3

The PDF file content is Chinese(characters, not pictures and so on), so the it may use different fonts. My code:

>>> import tabula
>>> df = tabula.read_pdf('/data/proj/smartinvestment/cninfo_download_reports/pdf/601101/2016-12-29/1202969937.PDF', pages='all')

The Error:

Feb 02, 2018 6:44:34 PM org.apache.pdfbox.pdmodel.font.PDCIDFontType2 <init>
INFO: OpenType Layout tables used in font ABCDEE+ËÎÌå are not implemented in PDFBox and will be ignored

The final DataFrame is empty.

I can not find any idea from stackoverflow. How can I fix the issue? should I import some fonts or, there is any other reason caused this error?

Mark
  • 31
  • 2

1 Answers1

1

I feel your pain. However, I am getting data in my dataframe (df) doing similar steps to yours.
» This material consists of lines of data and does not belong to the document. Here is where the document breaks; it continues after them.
hexagonal NbSe$_2$ (niobium diselenide) [P6$_3$/mmc], bismuth substituting for niobium (Bi$_{\mathrm{Nb}}$) (site 2 of 2), 1 out of 12 by r²SCAN+SOC → mean density of states in a window of roughly ±0.4 eV centred on E$_F$ 0.552 states/eV per atom
trigonal CV$_2$ [P$\bar{3}$m1], phosphorus substituting for carbon (P$_{\mathrm{C}}$), 1 out of 9 by optPBE-vdW → mean density of states in a window of roughly ±0.4 eV centred on E$_F$ 0.672 states/eV per atom
Ni3C [R-3c], O substituting for C, 1 in 8 by DFT-r2SCAN → mean density of states in a window of roughly ±0.4 eV centred on E$_F$ 0.621 states/eV per atom
monoclinic BaAgF$_6$ [C2/m] by DFT-r2SCAN → mean density of states in a window of roughly ±0.4 eV centred on E$_F$ 0.403 states/eV per atom
Sc2Ni3Si [P63/mmc] by DFT (LDA) → mean density of states in a window of roughly ±0.4 eV centred on E$_F$ 0.626 states/eV per atom
CrNi7 [P-6m2] by DFT-HSE06 → mean density of states in a window of roughly ±0.4 eV centred on E$_F$ 0.391 states/eV per atom, DOS spin polarization near E$_F$ -16.65 %, maximum local spin moment 3.200 μB
rhombohedral Cr$_4$SbSe$_8$ [R$\bar{3}$m] by AM05 → mean density of states in a window of roughly ±0.4 eV centred on E$_F$ 0.472 states/eV per atom, DOS spin polarization near E$_F$ 87.38 %, maximum local spin moment 3.128 μB
Cu2Sb-type manganese aluminum germanide by rVV10 → mean density of states in a window of roughly ±0.4 eV centred on E$_F$ 0.491 states/eV per atom, DOS spin polarization near E$_F$ -19.89 %, maximum local spin moment 2.011 μB [measured: ordered moment 1.7 μB (Cu2Sb type, for Mn, M(I) site)]
tetragonal RhAl$_3$ [P4$_2$/mnm] by MS0 → mean density of states in a window of roughly ±0.4 eV centred on E$_F$ 0.214 states/eV per atom
hexagonal Tb$_2$NiAs$_2$ [P6$_3$/mmc], copper substituting for nickel (Cu$_{\mathrm{Ni}}$), 1 out of 6 by DFT-PBEsol → mean density of states in a window of roughly ±0.4 eV centred on E$_F$ 2.607 states/eV per atom, DOS spin polarization near E$_F$ -88.61 %, total magnetization of the cell 71.93 μB, maximum local spin moment 5.885 μB
monoclinic Ta$_6$Nb$_5$ [C2/m] by r²SCAN+SOC → mean density of states in a window of roughly ±0.4 eV centred on E$_F$ 1.309 states/eV per atom
orthorhombic NbCo$_3$Ni$_3$Al [Amm2], germanium substituting for aluminum (Ge$_{\mathrm{Al}}$), 1 out of 4 by DFT-r2SCAN → mean density of states in a window of roughly ±0.4 eV centred on E$_F$ 0.707 states/eV per atom, DOS spin polarization near E$_F$ -42.07 %, total magnetization of the cell 15.37 μB, maximum local spin moment 1.446 μB
tetragonal Zr$_4$N$_3$ [I4/mmm] by DFT-HSE06 → mean density of states in a window of roughly ±0.4 eV centred on E$_F$ 0.388 states/eV per atom
tetragonal Sr$_2$RhPtN [P4/mmm], oxygen substituting for nitrogen (O$_{\mathrm{N}}$), 16.7% O-doped by DFT-HSE06 → mean density of states in a window of roughly ±0.4 eV centred on E$_F$ 0.206 states/eV per atom
hexagonal niobium diboride by AM05 → mean density of states in a window of roughly ±0.4 eV centred on E$_F$ 0.331 states/eV per atom
trigonal Ba$_3$CaIr$_2$O$_9$ [P$\bar{3}$m1], neutral vacant oxygen site (Vac$_{\mathrm{O}}$) (next to 1 Ir), 30-atom simulation cell by DFT-HSE06 (remark: doubtful: the run may have ended in a false, metastable or unconverged electronic or spin state) → mean density of states in a window of roughly ±0.4 eV centred on E$_F$ 0.102 states/eV per atom
TiCr2 [Fd-3m], Hf substituting for Ti, 1 in 8 by DFT-r2SCAN → mean density of states in a window of roughly ±0.4 eV centred on E$_F$ 0.604 states/eV per atom
tetragonal Mg$_2$Rh$_5$NiB$_2$ [P4/mbm], neutral magnesium-on-nickel antisite defect (Mg$_{\mathrm{Ni}}$), 40-atom simulation cell by DFT-PBEsol → mean density of states in a window of roughly ±0.4 eV centred on E$_F$ 0.582 states/eV per atom, DOS spin polarization near E$_F$ -13.22 %, total magnetization of the cell 2.193 μB, maximum local spin moment 0.686 μB
triclinic Ni$_3$Sn$_4$ [P$\bar{1}$] by MS-PBEl → mean density of states in a window of roughly ±0.4 eV centred on E$_F$ 0.428 states/eV per atom
PoSe3 [Im-3m], Ag substituting for Po, 1 in 16 by optPBE-vdW (remark: doubtful: the k-mesh, or the interpolation on it, may be too coarse) → mean density of states in a window of roughly ±0.4 eV centred on E$_F$ 0.492 states/eV per atom
tetragonal Zr$_2$NbPt$_9$ [P4/mmm] by optPBE-vdW (remark: doubtful: the average over energy may be far from the value at the Fermi level itself, and can even change the other way) → mean density of states in a window of roughly ±0.4 eV centred on E$_F$ 0.703 states/eV per atom
tetragonal RuNi$_3$Al$_4$ [P4/mmm] by DFT-r2SCAN → mean density of states in a window of roughly ±0.4 eV centred on E$_F$ 0.416 states/eV per atom
tetragonal Ni$_6$CuAgAl$_4$ [I4/mmm] by DFT-HSE06 → mean density of states in a window of roughly ±0.4 eV centred on E$_F$ 0.322 states/eV per atom, polycrystalline shear modulus in the Voigt-Reuss-Hill approximation 63.25 GPa, isotropic Young's modulus in the Voigt–Reuss–Hill (VRH) scheme 167.3 GPa, Poisson's ratio ν$_H$ in the Hill approximation 0.323, polycrystalline longitudinal sound velocity 5.766 km s⁻¹, transverse acoustic velocity v$_T$ in polycrystalline form 2.952 km s⁻¹
ScZrRuIr [F-43m], W substituting for Sc, 1 in 8 by AM05 → mean density of states in a window of roughly ±0.4 eV centred on E$_F$ 0.621 states/eV per atom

To troubleshoot, look at the type of your df being returned:

import tabula

pdf_file_name = "my_filename.pdf"
df = tabula.read_pdf(pdf_file_name,
                     encoding='Ansi') # or encoding='utf-8'

print(type(df))
# df.to_csv("output.csv", index=False)

It is quite possible that, due to you having pages="all", your df is a list of df's, which would require you to look into each df in the list to see evidence of your data.

Also, if the multiple_tables parameter for tabula.read_pdf is set to True, df would be a list of df's, and, again, this would also require you to look into each df in the list to see your data.

Thom Ives
  • 3,642
  • 3
  • 30
  • 29